On Being Watched in the 60s

There would come to be the notion that the sixties were the product of immaculate conception. In fact, they were more an act of conversion, conversion of the isolated, unfocussed, dispersed and inarticulate alienation of the 1950s into a mass movement with common language, direction, and rules. One of those rules was that nothing good and pure had ever happened before.

So if you had come of age in the fifties you were something of an anomaly, especially if you were a big guy and white and easily mistaken for a cop. Under a tree by the Lincoln Memorial’s reflecting pool during a big peace march in 1967, the tie-died, pony-tailed protester next to me was quiet for a long time. Then he turned and asked softly, “CIA?”

I puffed on my pipe. “Nope”




I took the pipe out of my mouth. “Half & Half, all day long.”

“Cool,” he said and gave me his love beads.

I did not get off as easily at later demonstrations. At an early environmental protest, an alternative video squad from upstate New York found me taking notes in a dark blue T-shirt and baseball hat. With camera rolling, they quizzed me at length as to my law enforcement affiliation, finding my answers profoundly unconvincing. Later, I sent them some copies of the Gazette along with a note saying that even 220-pound iron-pumpers might want to save the environment. I never heard from them.

Once, a demonstration against a proposed Potomac River bridge was joined by New York City radicals in town for another, more macro-political protest. There was no more ostentatiously radical activists than those nurtured on the polemics and politics of New York City. They were, as Oscar Wilde put it, more certain of everything than I was of anything.
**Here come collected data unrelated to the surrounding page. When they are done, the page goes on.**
{"formula": "amorphous HfO2 with 6.7 OH/nm²", "case": "reaction Hthd → thd* + H* (by O-H scission; Hthd = 2,2,6,6-tetramethyl-3,5-heptanedione (enol)), 2.39 nm² of surface per supercell", "xc": "ωB97M-V//r2SCAN+rVV10", "remark": "r2SCAN+rVV10 missed its lab check on barriers; a lower path may exist; an unconfirmed saddle; one patch of a glass that a learned potential made; other bonds change too", "reaction barrier from the adsorbed state [eV]": 0.02, "transition-state energy relative to the separated reactants [eV]": -1.74}
{"formula": "interstitial O in the subsurface of Ni/Si-terminated NiSi(111)", "case": "axes b < a < c, the most weakly bound atom of an adsorbed layer of 10.4 O atoms/nm² (8 per cell), with the others left on the surface, most stable site 2.15 to 4.3 Å deep", "xc": "rev-vdW-DF2", "remark": "the layer reconstructs the surface, and other reconstructions may be lower", "maximum host-atom displacement induced by all O atoms in the cell [angstrom]": 2.01, "host-lattice strain energy per cell due to all O atoms [eV]": 6.26}
{"formula": "the reaction Al(iPr-amd)(CH3)2* → Al(CH3)2* + iPr-amd* on Al/Ni-terminated NiAl(110)", "case": "iPr-amd: N,N'-diisopropylacetamidinate", "xc": "harmonic transition-state theory on r2SCAN+rVV10//rev-vdW-DF2", "remark": "the same calculation in rev-vdW-DF2 missed its lab check on barriers", "log10(k1/s⁻¹), forward step, T = 200 °C": 9.9, "log10(k1/s⁻¹), forward step, T = 300 °C": 10.0, "log10(k1/s⁻¹), forward step, T = 400 °C": 10.0, "log10 kb (s⁻¹ per site, unit coverages) at 300 °C": 7.0, "log10 of the reaction probability per incident gas molecule at 300 °C": -1.2}
{"formula": "3C-SiC", "sg": "F-43m", "case": "interstitial Na, charge +1, no free-carrier scattering, 1e20 defects/cm³", "xc": "PBEsol (partly with r2SCAN force constants) + T-matrix and Boltzmann transport", "remark": "the same calculation in r2SCAN missed its lab check on dopants that give free carriers; the defect's scattering is probably a little low", "⟨τph-def⁻¹⟩ at 2 THz [ns⁻¹]": 0.18, "⟨τph-def⁻¹⟩ at 3 THz [ns⁻¹]": 1.1, "⟨τph-def⁻¹⟩ at 4 THz [ns⁻¹]": 4.4, "⟨τph-def⁻¹⟩ at 6 THz [ns⁻¹]": 40, "⟨τph-def⁻¹⟩ at 8 THz [ns⁻¹]": 120, "⟨τph-def⁻¹⟩ at 12 THz [ns⁻¹]": 230}
{"formula": "two-atom system of uncharged Ge and As in free space", "case": "unrestricted formalism, lowest electronic state obtained", "xc": "scalar-relativistic r2SCAN", "expectation value of the total spin-squared operator S² at r = 2 Å": 0.76}
{"formula": "second transition state in the aqueous cleavage of the Ge-Ge bond of GeH(OH)2-GeH3 (a cluster model of germanium) by OH⁻", "case": "3 further explicit waters, etchant at 1 mol/L, associative path; at this point: Ge-Ge breaks", "xc": "B3LYP-D4/C-PCM", "r(Ge–Ge_leaving) [angstrom]": 3.165, "absolute value of the imaginary frequency [cm-1]": 96}
{"formula": "amorphous SiO2 with 4.1 OH/nm²", "case": "reaction O-H* + HfCp2Me2 → O-Hf(C5H5)2Me* + CH4 (HfCp2Me2 = bis(cyclopentadienyl)dimethylhafnium) at a full inhibitor layer of trimethoxy(propyl)silane (bound by Si(nPr)(OMe)3 + H* → SiC5H13O2* + CH4O; 2.8 per nm²), surface cell area 1.45 nm², p = 10 Pa", "xc": "transition-state theory on optB88-vdW//r2SCAN+rVV10", "remark": "not checked against measurements; from a constrained structure, not a true saddle; one patch of a glass that a learned potential made; the final products' energy is unknown; the slab has a lower form; with estimated vibrations", "lg(r_net / s⁻¹) per site, competing pathways excluded, T = 150 °C": -48.9, "lg(r_net / s⁻¹) per site, competing pathways excluded, T = 250 °C": -39.9, "lg(r_net / s⁻¹) per site, competing pathways excluded, T = 350 °C": -33.8}
{"formula": "cobalt disilicide (CoSi2)", "sg": "No. 225", "case": "0.2 at% Co above stoichiometry", "xc": "RPBE + dilute-defect thermodynamics", "remark": "the same calculation in r2SCAN missed its lab check on diffusion in compounds; a lower path may exist", "effective activation energy for diffusion via the Co antisite-vacancy pair at 300 °C (formation + migration) [eV]": 4.42}
{"formula": "ZnO (P63mc) with Ca on 6.25% of the Zn sites (2.6×10²¹ cm⁻³)", "case": "periodic array of neutral dopants, at the undoped r2SCAN lattice, no spin-orbit coupling", "xc": "r2SCAN", "remark": "not checked against measurements", "valence-band shift ΔEv relative to the undoped crystal, aligned at the host cores [eV]": -0.008, "unfolded spectral weight of the valence band maximum [%]": 90, "Ca character at the top of the valence band [%]": 0.4, "energy shift of the bottom of the conduction band on doping, with the cores of the host atoms lined up [eV]": 0.161, "conduction-band-edge spectral weight after doping [%]": 92, "projection of the CBM state onto Ca [%]": 1.1}
{"formula": "dissociation of CF3SH into CF2SH and F in the gas phase", "case": "parent molecule: trifluoromethanethiol", "xc": "CCSD(T)//ωB97X-D3(BJ)", "remark": "not checked against measurements", "D_0 [eV]": 5.18}
{"formula": "amorphous In-Ga-Zn-O (In:Ga:Zn = 2:1:1)", "case": "In atom (with a share of the trapped electrons; neighbours O at 2.13, 2.22, 2.26 and 2.29 Å; nearest metal In at 2.87 Å; 1.71 Å from the defect) at an O vacancy (charge 0; the missing O was bonded to 3 In; nearest metals In at 1.7 Å, In at 1.9 Å, In at 2.3 Å, In at 3.1 Å and Ga at 3.3 Å)", "xc": "r2SCAN", "remark": "a learned potential made the glass", "increase in s-electron count within the atomic sphere relative to the same atom without the defect": 0.14}
{"formula": "MIM structure with a monoclinic HfO2(010) dielectric, TiN(001) electrodes and 3.7 × 10¹⁴ cm⁻² of excess O", "case": "N atom (bonded to 5 Ti at 1.98 to 2.35 Å; 2.5 Å from the defect's centre; in the electrode's outer plane) at interstitial N (1.7 Å into the monoclinic HfO2(010) from the electrode's outer plane) in a stack", "xc": "PBEsol ΔSCF on r2SCAN geometries", "remark": "atoms' shifts narrowly missed their lab check; one small model of the interface; includes a wider rearrangement of the stack", "binding energy of the nitrogen 1s core level from the Fermi energy, calibrated using one experimental line [eV]": 396.61, "N 1s XPS peak shift on the binding-energy scale, measured from the mean position inside the defect-free electrode [eV]": -0.76, "N 1s ΔBE (initial-state part, ref. mean BE inside the electrode without the defect) [eV]": -0.69, "total minus initial-state N 1s core-level shift, both measured from the mean line inside the electrode in the defect-free model [eV]": -0.07}
{"formula": "Ti lattice-matched in-plane to an Ta(100) substrate", "xc": "rev-vdW-DF2", "remark": "the same calculation in r2SCAN+rVV10 missed its lab check on wetting", "per-atom energy of deposited monolayer 1 relative to the unstrained bulk metal (negative if the film wets the substrate) [eV]": -0.57, "formation energy per atom of monolayer 2 relative to the unstrained bulk metal [eV]": 0.20, "formation energy per atom of monolayer 3 relative to the unstrained bulk metal [eV]": 0.10, "change in surface energy on adding the first monolayer, relative to the bulk metal [J/m^2]": -0.83, "energy released per atom on forming the first monolayer from free gas-phase atoms (positive if exothermic) [eV]": 5.95, "E_buried − E_overlayer per film atom, for the first monolayer under the top substrate layer [eV]": 0.73}
{"formula": "SrPdCd2", "sg": "No. 63", "case": "geometry optimized at the r²SCAN level, axis convention a < c < b", "xc": "r2SCAN+SOC + Boltzmann transport with a constant mean free path", "remark": "the same calculation in r2SCAN missed its lab check; the mean Hall coefficient's sign depends on the scattering that is assumed; so anisotropic that a polycrystal's value can lie far from the mean", "low-field ordinary Hall constant at 295 K for a field applied along the a direction (positive if hole-like) [×10⁻¹⁰ m³/C]": -0.951, "ordinary Hall effect (OHE) coefficient in a weak b-axis magnetic field at 295 K (negative for electrons) [×10⁻¹⁰ m³/C]": -0.555, "low-field ordinary Hall coefficient RH at 295 K for B ∥ c [×10⁻¹⁰ m³/C]": 1.53, "ordinary ⟨RH⟩ (295 K, B → 0, orientation average) [×10⁻¹⁰ m³/C]": 0.009}
{"formula": "H-Si(100) surface (2×1, 1 H on each dimer atom)", "case": "etch step (*Si)2(*SiH)Si(OCH3) + H2O(g) → (*Si)2Si(OCH3)(OH) + *SiH2 (H2O breaking the Si-Si dimer bond), simulation box with 1.18 nm² in-plane area", "xc": "RPBE//r2SCAN+rVV10", "remark": "r2SCAN+rVV10 missed its lab check on barriers", "activation energy Ea with respect to the adsorbed reactant state [eV]": 1.58, "transition-state energy relative to the separated reactants [eV]": 1.58, "activation energy of the reverse reaction [eV]": 1.92}
{"formula": "surface dissociation step HCN* + * → CN* + H* on N/Ti-terminated TiN(100)", "xc": "rev-vdW-DF2", "remark": "this method missed its lab check", "Ea from the adsorbed reactant [eV]": 0.79, "ETS − E(gas-phase reactant) [eV]": 0.14}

In this case, the New Yorkers’ tactics included throwing rocks at the police. There had not been much of that sort of thing in Washington. As I wandered down Georgetown’s M Street — turned into a sort of free fire zone with helmeted cops on one side and protesters on the other — the prop wash of a rock lapped my face and I decided it was time to leave the scene.

Others did likewise, propelled by the constabulary. The whole protest reformed on the campus of Georgetown University where I was soon accosted by several screaming, camera-grabbing, visiting radicals absolutely convinced that I was an undercover cop. This misapprehension annoyed me, since I was actually one of the few anti-freeway journalists in town. I was about to express my annoyance more firmly when a local demonstration leader stepped in and vouched for my bona fides.

In truth, undercover agents were all around. Throughout America, police were spying on, infiltrating and disrupting movement groups. Even outside America, students took notes on other students for the CIA, students – it was later reported – like Bill Clinton. You knew it was a problem, you saw it, it had names on it. I tried to be pragmatic. After all, I had spent summers in a house in Maine with a crank telephone and a 10-party line. Anyone on the line could listen in on anyone else and the operators could listen in on everyone in town. If you asked the operator to dial Joe, it would not have been surprising for her to tell you that Joe was currently at the barbershop or that she had just seen him walking down Main Street.

I thus had never thought of the phone much as a device for private conversation. Further, I figured that one of the best ways to handle the problem was not to overload one’s life with secrets and conspiracies. I told friends that the worse thing that could happen if my phone were tapped was that the intruder might actually learn something. I considered myself something of a missionary and who better to convert than a member of the intelligence community?

I therefore found it interesting but not unduly alarming when a subscriber I suspected was with the CIA bought two subscriptions year after year. I was somewhat flattered when this subscriber introduced himself and invited my wife and me to dinner and then was somewhat disappointed when nothing more was heard from him after the dinner except for his annual renewals. Apparently my policy of non-conspiratorial openness was too boring to pursue.

Similarly, I enjoyed my conversations with a 9th Precinct police officer who would drop by the Gazette office with his dour squad car partner. I may have been the only underground newspaper editor in the country who was periodically visited by a uniformed cop to discuss politics, both of us on company time.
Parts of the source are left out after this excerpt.